■ Exercise directions ■
Decide whether each statement below agrees with the text on mathematical paradoxes. For each one, reply yes or no and quote the exact words of the text that settle the matter.
1. The text will cover four paradoxes.
2. The Tortoise asks for a head start of 20 meters.
3. The race to which Achilles is challenged is 100 meters long.

When people talk about math, usually what comes up is a rigidity and order to how things are supposed to go. However, mathematicians have for years uncovered and written about situations that don't make logical sense, and tried to figure out how they can be resolved. While there are thousands of paradoxes from A (Abelson's Paradox) to Z (Zeno's Paradox), this will only cover 4 paradoxes and their solutions. (for more paradoxes, explore this list on Wikipedia: https://en.wikipedia.org/wiki/List_of_paradoxes)

Without further ado, here they are!

1. Achilles and the Tortoise


















The great warrior Achilles is challenged to a race 100 meter long by a Tortoise. Knowing of Achilles' speed, the Tortoise asks for a 10 meter head start. Achilles tells the Tortoise that the head start will be nothing, as he can run 10 meters in a second. The Tortoise responds that, in the time it takes Achilles to run 10 meters, it will have run 1 meter. When Achilles runs that meter, the Tortoise will have run .1 meters. When Achilles runs .1 meters, the Tortoise will have run .01 meters. Thus, Achilles will seemingly never be able to catch the Tortoise despite being much faster.

■ Information given ■
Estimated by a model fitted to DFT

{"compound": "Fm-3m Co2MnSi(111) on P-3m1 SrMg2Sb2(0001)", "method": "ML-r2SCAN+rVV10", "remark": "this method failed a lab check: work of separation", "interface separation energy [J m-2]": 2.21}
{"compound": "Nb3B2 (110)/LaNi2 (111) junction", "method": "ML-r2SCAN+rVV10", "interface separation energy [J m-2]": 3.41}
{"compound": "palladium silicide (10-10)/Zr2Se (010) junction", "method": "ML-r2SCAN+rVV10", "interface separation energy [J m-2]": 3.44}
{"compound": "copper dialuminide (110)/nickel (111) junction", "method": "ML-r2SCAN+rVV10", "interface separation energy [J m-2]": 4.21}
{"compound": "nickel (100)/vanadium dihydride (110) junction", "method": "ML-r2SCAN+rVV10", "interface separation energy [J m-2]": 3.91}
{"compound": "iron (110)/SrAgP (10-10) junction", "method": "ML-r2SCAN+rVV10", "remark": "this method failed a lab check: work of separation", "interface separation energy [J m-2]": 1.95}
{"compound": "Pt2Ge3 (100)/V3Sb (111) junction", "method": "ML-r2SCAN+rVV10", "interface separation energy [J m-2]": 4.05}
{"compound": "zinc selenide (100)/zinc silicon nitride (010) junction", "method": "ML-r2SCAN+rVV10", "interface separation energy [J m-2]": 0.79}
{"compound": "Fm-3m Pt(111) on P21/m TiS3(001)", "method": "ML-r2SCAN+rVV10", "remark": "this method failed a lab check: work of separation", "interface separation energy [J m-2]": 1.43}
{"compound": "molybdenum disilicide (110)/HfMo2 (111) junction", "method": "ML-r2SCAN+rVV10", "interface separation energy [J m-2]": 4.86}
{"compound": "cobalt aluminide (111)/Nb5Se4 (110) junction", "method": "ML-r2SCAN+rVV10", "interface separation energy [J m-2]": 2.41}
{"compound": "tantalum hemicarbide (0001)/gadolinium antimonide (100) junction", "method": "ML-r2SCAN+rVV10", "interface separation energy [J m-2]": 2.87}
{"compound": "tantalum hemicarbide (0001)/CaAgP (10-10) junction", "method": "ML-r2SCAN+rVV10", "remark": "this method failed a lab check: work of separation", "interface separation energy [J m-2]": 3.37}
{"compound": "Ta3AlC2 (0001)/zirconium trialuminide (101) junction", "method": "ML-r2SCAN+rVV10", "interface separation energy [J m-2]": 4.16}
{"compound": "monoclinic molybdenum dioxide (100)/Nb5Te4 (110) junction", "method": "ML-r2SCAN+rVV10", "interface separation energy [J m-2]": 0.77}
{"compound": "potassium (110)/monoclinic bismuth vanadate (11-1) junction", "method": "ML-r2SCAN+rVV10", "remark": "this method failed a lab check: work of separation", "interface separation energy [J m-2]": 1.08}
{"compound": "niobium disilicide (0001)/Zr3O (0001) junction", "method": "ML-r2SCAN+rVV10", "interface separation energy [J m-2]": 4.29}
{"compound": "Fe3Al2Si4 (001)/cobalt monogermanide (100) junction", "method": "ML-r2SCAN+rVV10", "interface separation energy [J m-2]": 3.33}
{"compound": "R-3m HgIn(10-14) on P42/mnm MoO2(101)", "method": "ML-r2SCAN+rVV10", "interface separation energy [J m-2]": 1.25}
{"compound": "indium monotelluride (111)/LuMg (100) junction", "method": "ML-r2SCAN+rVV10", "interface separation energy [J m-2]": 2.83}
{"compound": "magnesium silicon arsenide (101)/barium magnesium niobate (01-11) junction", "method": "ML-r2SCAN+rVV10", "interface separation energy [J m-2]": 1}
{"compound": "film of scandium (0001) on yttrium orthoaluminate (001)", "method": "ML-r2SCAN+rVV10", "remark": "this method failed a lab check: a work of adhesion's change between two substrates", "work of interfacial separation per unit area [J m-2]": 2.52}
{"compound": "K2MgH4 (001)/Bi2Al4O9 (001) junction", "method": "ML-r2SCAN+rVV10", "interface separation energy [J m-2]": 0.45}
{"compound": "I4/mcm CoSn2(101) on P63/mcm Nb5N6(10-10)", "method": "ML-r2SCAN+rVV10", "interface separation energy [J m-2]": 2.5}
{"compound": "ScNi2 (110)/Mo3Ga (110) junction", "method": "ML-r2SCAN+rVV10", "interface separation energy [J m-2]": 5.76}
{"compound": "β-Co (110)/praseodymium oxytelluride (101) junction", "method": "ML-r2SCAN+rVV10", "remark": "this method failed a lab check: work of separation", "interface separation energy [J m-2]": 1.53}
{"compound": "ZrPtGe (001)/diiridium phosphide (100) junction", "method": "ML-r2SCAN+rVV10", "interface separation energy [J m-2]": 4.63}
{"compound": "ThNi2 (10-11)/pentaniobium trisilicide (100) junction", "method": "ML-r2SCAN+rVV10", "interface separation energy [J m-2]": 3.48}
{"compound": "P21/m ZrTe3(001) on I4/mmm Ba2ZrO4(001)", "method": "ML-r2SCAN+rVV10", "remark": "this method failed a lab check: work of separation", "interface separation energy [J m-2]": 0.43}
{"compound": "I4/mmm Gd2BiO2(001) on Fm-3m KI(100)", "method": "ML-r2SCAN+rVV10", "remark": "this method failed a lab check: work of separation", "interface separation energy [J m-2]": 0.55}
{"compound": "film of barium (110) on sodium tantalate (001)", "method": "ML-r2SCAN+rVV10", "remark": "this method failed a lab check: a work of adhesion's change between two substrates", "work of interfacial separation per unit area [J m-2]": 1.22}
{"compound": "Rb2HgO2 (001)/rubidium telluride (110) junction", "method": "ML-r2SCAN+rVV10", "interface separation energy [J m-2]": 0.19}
---
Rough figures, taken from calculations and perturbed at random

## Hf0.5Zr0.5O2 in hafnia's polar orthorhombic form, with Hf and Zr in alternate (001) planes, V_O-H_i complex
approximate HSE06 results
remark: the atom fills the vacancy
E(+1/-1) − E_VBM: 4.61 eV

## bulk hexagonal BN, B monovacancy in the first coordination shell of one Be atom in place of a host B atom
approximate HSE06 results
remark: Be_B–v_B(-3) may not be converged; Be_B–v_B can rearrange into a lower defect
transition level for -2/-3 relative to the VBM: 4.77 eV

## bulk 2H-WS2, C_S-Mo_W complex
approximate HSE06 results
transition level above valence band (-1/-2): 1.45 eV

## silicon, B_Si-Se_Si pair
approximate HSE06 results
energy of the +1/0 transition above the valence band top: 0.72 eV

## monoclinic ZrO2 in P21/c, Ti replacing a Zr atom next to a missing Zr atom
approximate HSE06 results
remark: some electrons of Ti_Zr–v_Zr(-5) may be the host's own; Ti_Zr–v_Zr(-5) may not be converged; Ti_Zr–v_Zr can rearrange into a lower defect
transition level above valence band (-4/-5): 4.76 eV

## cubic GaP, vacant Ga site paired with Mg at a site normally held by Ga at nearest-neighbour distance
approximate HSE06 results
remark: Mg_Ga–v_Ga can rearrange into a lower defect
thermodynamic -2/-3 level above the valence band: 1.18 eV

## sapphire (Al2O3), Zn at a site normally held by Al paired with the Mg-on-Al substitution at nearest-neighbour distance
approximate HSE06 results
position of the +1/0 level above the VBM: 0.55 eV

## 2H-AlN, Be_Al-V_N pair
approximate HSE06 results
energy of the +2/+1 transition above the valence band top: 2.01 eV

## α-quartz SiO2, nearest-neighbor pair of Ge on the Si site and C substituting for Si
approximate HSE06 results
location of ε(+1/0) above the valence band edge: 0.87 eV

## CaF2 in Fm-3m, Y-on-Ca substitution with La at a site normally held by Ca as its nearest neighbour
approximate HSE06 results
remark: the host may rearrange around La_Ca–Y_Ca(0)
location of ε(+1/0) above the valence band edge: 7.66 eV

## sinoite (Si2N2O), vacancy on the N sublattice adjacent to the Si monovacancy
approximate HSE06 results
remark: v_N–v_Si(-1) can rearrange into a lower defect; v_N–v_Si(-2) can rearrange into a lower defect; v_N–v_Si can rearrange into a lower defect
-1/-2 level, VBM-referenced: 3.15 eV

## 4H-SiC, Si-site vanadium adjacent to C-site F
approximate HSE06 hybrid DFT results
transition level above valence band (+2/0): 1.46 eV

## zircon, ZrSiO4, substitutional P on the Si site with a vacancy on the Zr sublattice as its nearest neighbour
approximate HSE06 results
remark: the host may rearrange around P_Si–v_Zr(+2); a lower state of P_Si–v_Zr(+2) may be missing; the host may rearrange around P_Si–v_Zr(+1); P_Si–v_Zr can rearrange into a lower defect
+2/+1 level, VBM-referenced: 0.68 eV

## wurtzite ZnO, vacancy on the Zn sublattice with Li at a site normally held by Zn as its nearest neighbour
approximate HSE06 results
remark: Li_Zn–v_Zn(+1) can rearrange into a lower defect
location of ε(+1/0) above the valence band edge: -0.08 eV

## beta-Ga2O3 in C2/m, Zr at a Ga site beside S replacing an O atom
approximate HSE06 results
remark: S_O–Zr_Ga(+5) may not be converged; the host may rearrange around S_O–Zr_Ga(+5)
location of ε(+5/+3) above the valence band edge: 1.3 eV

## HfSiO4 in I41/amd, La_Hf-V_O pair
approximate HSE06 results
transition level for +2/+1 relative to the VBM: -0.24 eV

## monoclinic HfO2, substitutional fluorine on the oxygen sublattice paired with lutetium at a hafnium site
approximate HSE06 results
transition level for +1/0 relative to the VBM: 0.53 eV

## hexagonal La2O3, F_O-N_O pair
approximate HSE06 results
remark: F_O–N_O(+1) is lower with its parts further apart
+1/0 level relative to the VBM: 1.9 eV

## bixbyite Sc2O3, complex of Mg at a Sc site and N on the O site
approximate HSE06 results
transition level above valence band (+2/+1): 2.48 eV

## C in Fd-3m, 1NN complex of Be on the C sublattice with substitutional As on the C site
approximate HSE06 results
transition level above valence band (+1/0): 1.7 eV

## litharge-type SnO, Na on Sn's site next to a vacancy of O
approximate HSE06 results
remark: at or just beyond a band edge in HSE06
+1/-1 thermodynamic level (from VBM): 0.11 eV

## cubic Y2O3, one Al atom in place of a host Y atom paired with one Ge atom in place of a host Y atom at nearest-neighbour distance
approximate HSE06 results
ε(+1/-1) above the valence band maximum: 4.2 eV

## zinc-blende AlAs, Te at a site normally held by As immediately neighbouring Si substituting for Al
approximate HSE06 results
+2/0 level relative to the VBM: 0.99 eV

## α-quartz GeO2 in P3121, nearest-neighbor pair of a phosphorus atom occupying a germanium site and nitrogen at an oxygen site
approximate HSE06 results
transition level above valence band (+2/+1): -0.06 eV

■ Response for this exercise ■
1. Yes: "this will only cover 4 paradoxes and their solutions"
2. No: "the Tortoise asks for a 10 meter head start"
3. Yes: "challenged to a race 100 meter long by a Tortoise"